If you know anything about me, or about my book, then you know that I come from the school of thought of work-self-life fusion (for more on this concept of fusion check out my friend Derek Deprey’s work.) And I offer using compartmentalization as a way to get what you want and desire in the most efficient manner.

Compartmentalizing is no easy feat. Like most things that can have a long-term impact on your growth and or success, it takes work and repeated practice to master and or at the very least achieve a level of positive returns on your investment. Its premise was ingrained in me early in my adult life by those men and women that had previously received the coveted “Wings of Gold” after graduating from US Navy Flight Training. The idea was brought up over and over again until the word was etched into the brain matter of my classmates and I, and made a part of our vocabulary, much like the combination of ink and needle upon the skin.

What it ultimately led to was the ability to push thoughts out of my mind that were not helping me to complete the task at hand. It allowed me to focus on what was immediately in front of me. A skill that in my view becomes a prerequisite for a certain level of success…or so I thought…until it became clear to me that it is a skill that is important to general life and well-being as well.

It is the direct enemy of procrastination and indecisiveness. It causes us to get rid of waste. It enables us to determine what helps and what hinders. It sets us apart from suffering and despair.

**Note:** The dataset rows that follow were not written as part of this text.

# Simulated properties of Sc5Sb2H21, polymorph S11

The nominal charges in Sc5Sb2H21 are Sc +3, Sb +3 and H -1. A structure search gave the polymorphs and their orderings their names. “The learned potential” is the interatomic potential of that search. PET-MAD and PET-OMat are open learned potentials, and are named wherever they're used. Our DFT code, like VASP, is a plane-wave DFT code. These logs supplement a report on the compound, whose other calculations supply the inputs that aren't derived here.

S11, an ordered state, as relaxed in r²SCAN+rVV10 with no U, in fractional coordinates:
P1; a 5.952, b 6.551, c 16.880, α 95.7, β 92.4, γ 90.0
Sc 0.818 0.199 0.198
Sc 0.320 0.950 0.202
Sc 0.799 0.287 0.537
Sc 0.742 0.994 0.370
Sc 0.293 0.531 0.514
Sc 0.818 0.699 0.198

If you break your life down into segments, (not the groups mentioned in the picture above), priorities, minutes of the day, and learn to focus, to really practice being mindful of the task you are engaged in, you will realize its value.

Don’t worry if it takes you awhile. You did not get to where you are right now because you rubbed a magic lamp with a genie in it (although, you should check out Disney’s latest version of Aladdin). No, you got here because of your Process. Your effort and your ability to overcome, and they all took lots of habitual practice, whether you were cognizant or not.

So jump on the compartmentalization bandwagon. Use an excel spreadsheet and break your day down into 10 or 20 minute increments starting with the time you wake up in the morning and ending when your head hits the pillow. Do it for just 7 days, or perhaps 14. I am confident you will get more done, feel better about yourself, and be energized to do even MORE — which my friends is what we are supposed to do with this life we have been given. We are not meant to grow old and go to the grave in pristine condition. We have a body and a mind for a reason.

Have an amazing day!

One thought on “Compartmentalize”

  1. Compartmentalization and focus, two very important skills in living. The opposite of it is called thrashing. Like a computer program which has too many task to accomplish and spends its time jumping to the next, not getting much if anything accomplished.

    But, focus is being within a task, and working at listening, keeping eye contact, processing what is being said, and screening out all but the person of interest. It is hard work. This can be applied to a scientific paper which needs reading, understanding, and fitting into old knowledge.

    Compartmentalization, as Jason explained, is taking the day and deciding upon the tasks on which you will focus those minutes. Once within the task, it is focus which is the work, the hard work.

    Both are worthwhile skills to make habitual.